De Immigrant, and Windmill Cultural Center

De Immigrant

For years my husband Keith and I tried to visit De Immigrant Windmill . Located in Fulton, Illinois along the Mississippi River, we would stop and walk around the windmill. We gazed longingly at the Windmill Cultural Center. Only to find that everything was closed.

This past weekend though, we took a trip with our friends Janna and Denny Seiz. We toured both the windmill, and the cultural center as well. It was worth the wait!

It was a natural disaster, fetter the flood of 1965, that Fulton built a Dutch-style levee–or flood control dike in the 1980s. With their Dutch history in mind, Fulton residents decided to build a Dutch windmill. It would be placed on top of the dike would represent their cultural history

Fulton’s Dutch Heritage

The first Dutch arrival came in 1856. Then the Dutch arrived from Chicago and Michigan. Eventually arrivals came directly from the Netherlands.

The name of the windmill has Dutch roots! The book, The Building of De Immigrant, states how the windmill got its name. “Rachael Ottens, 5th grade Fulton student, submitted the winning name, De Immigrant.”

De Immigrant Construction and Completion

The Dutch windmill was built on the dike. This is located at 10th and First streets. The mill was dedicated in May of 2000. Friends of the Windmill raised around $90,000 to purchase the needed blue basalt millstones. The first grain was ground in 2001.

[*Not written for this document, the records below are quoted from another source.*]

LuPd<sub>2</sub>Sn (Fm-3m) by PBEsol → cell parameter a 6.619 Å; vs experiment: a = 6.64 Å (polycrystal, powder X-ray diffraction)
zinc-blende-type Al<sub>0.75</sub>Sc<sub>0.25</sub>N alloyed with Y at a cation fraction of 12.5%, stress-free, Al<sub>30</sub>Sc<sub>12</sub>Y<sub>6</sub>N<sub>48</sub> SQS supercell, one configuration by LDA (remark: not checked against measurements) → a-axis lattice constant 4.557 Å
TiO<sub>2</sub> in the rutile structure with Zr occupying 1 of the Ti sites in 8 formula units, C2/m phase in a (001) film, misfit strain u<sub>m</sub> = -2%, referred to ideal rutile axes a ≤ b by r2SCAN+rVV10 (remark: not checked against measurements) → a-axis lattice constant 4.533 Å, unit-cell edge length b 4.533 Å, lattice parameter c 3.032 Å, formula-unit volume 31.15 Å3, max. cell-angle deviation from 90° 0.7 deg
Mg and Si co-doped wurtzite GaN (4.17% and 4.17% of cation sites, respectively), stress-free, Ga<sub>44</sub>Mg<sub>2</sub>Si<sub>2</sub>N<sub>48</sub> SQS supercell, one configuration by HSE06 (remark: not checked against measurements) → a-axis lattice constant 3.180 Å, lattice constant c 5.168 Å
the 180° domain wall on (10-10) in wurtzite Al0.917Mg0.056Ta0.028N, the zigzag inversion boundary IDB*, one random arrangement of 216 sites by r2SCAN+rVV10 → unit-cell parameter a in the single-domain state 3.129 Å, single-domain lattice constant c 4.991 Å
rutile TiO2 with 1 Si for Ti in 8 formula units, (001) film at 0% biaxial strain, space group C2/m, the ideal rutile cell's axes a ≤ b by LDA (remark: not checked against measurements) → a-axis lattice constant 4.506 Å, unit-cell edge length b 4.506 Å, lattice parameter c 2.895 Å, formula-unit volume 29.39 Å3, max. cell-angle deviation from 90° 0.1 deg
layered hexagonal (held flat) Al0.75Sc0.25N with Mg on 2.08% of the cation sites and O on 2.08% of the anion sites, stress-free, one quasi-random Al35Sc12MgN47O cell by r2SCAN+rVV10 (remark: not checked against measurements) → a-axis lattice constant 3.397 Å, lattice constant c 4.252 Å
(Zn, O)-codoped rock-salt GaN with 2.08% of the cations replaced by Zn and 2.08% of the anions by O, stress-free, Ga<sub>47</sub>ZnN<sub>47</sub>O SQS supercell, one configuration by r2SCAN+rVV10 (remark: not checked against measurements) → a-axis lattice constant 4.212 Å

Simulation summary

Formula & System & Theory & Remark & Interlayer binding energy (per interface) [meV/Å²] \\
\hline
multilayer WSe$_2$ with 5 layers in AbA–BcB–CaC–AbA–BcB registry & site order: bottom to top, uppercase = anion & r2SCAN+rVV10 & not checked against measurements & 21.88 \\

Simulation summary

ordered Sc0.25Ga0.25Al0.5N (#8), -1.5% uniaxial strain parallel to [010] by PBE => electron effective mass m* 0.28 mₑ
ZnSnO2 (#99) by rev-vdW-DF2 => electron effective mass m* 0.34 mₑ
MgZnSn2O6 (R3), +1.2% biaxial strain in the (0001) plane by SevenNet-0 (machine-learned potential) => ΔE vs. the undeformed cell 3.128 meV atom⁻¹, half-trace of the in-plane stress tensor (compression negative) 3.504 GPa
SrC2N2S2 (#15), (001) plane strained biaxially by -3% by r2SCAN => lattice parameter a 9.718 Å, unit-cell edge length b 6.411 Å, c lattice constant 8.289 Å, D_calc 2.622 g/cc, average nearest-neighbor distance 1.519 Å, shortest bond length from S to its first coordination sphere 1.616 Å [experiment: SrC2N2S2 (C2/c): a = 9.855, b = 6.629, c = 8.196 Å (diffraction, on the paper's own axes)]
WMoS2Te2 (P-6m2), at 6 GPa by PBE+D3(BJ) (remark: doubtful: the gap is so narrow that the bands may be crossed or inverted) => calculated band gap 0.10 eV
InLi2F3 (Immm), at 4.5 GPa by PBEsol => volume per atom 11.4 A^3/atom
ScN (P63mc), on the lattice of GaN by GW (G0W0@PBE) => calculated minimum direct energy gap 4.133 eV [experiment: unstrained ScN (rock-salt, Fm-3m): smallest direct gap = 2.1 eV]
YGa5Al2O12 (#146) by MACE-MPA-0 (machine-learned potential) (remark: without LO-TO splitting) => highest phonon wavenumber at q = 0 (without LO–TO splitting) 688 cm-1
Ti3Sn (#221), +1.5% uniaxial strain parallel to [001] by PBE => D_calc 6.026 g/cc, average nearest-neighbor distance 2.924 Å, shortest bond length from Ti to its first coordination sphere 2.924 Å, d_max from Ti to its first coordination shell 2.957 Å, average strain perpendicular to the loading direction -0.675 % [experiment: unstrained Ti3Sn (P63/mmc): density = 6 g/cm³]
ordered Na2Mo0.5W0.5O4 (#216) by HSE06@PBE => calculated band gap 6.38 eV
Al2S2Te (#109) by TPSS => orientationally averaged effective hole mass (harmonic average) 1.776 mₑ
MgZn2O3 (#164), at 9 gigapascals by PBE+D4 (remark: without LO-TO splitting) => highest phonon wavenumber at q = 0 (without LO–TO splitting) 589 cm-1
PbSiAs2 (#160) by PBE+D3(BJ) => density of electronic states g(E) within roughly 0.2 eV on either side of the Fermi level 0.145 states/eV per atom
Hf2TiNbN4 (#65), (001) plane strained biaxially by +1% by PBEsol => lattice parameter a 6.312 Å, unit-cell edge length b 8.890 Å, c lattice constant 3.080 Å, D_calc 10.64 g/cc, average nearest-neighbor distance 2.187 Å, shortest bond length from N to its first coordination sphere 2.160 Å
MgAu2SiS4 (#31) by PET-OMat-S (machine-learned potential) => lowest zone-centre optic mode frequency (negative when imaginary) 29.62 cm-1
HfO2 (#137), biaxially strained by -3.6% in the (001) plane, cell otherwise fixed by HSE06@PBE => calculated minimum direct energy gap 6.469 eV [experiment: unstrained HfO2 (phase not stated): smallest direct gap = 5.9 eV]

De Immigrant is an eight-sided windmill. It cost $1 million to build with grant money from the State of Illinois to help. The windmill was built in the Netherlands for Fulton. On the trip to Fulton, the windmill traveled by ship, rail and truck. After arriving, it was put together by millwrights and Dutch masons.

De Immigrant Details

The windmill is stunning. Builders used 150-year-old bricks around the 35’ tall base. The windmill itself is over 90 feet tall. As the wind moves the sails, the gears move. Grinding stones grind wheat, rye, buckwheat and corn. One bushel of grain is ground every ten minutes if the wind is right. The flour is sold in the cultural center.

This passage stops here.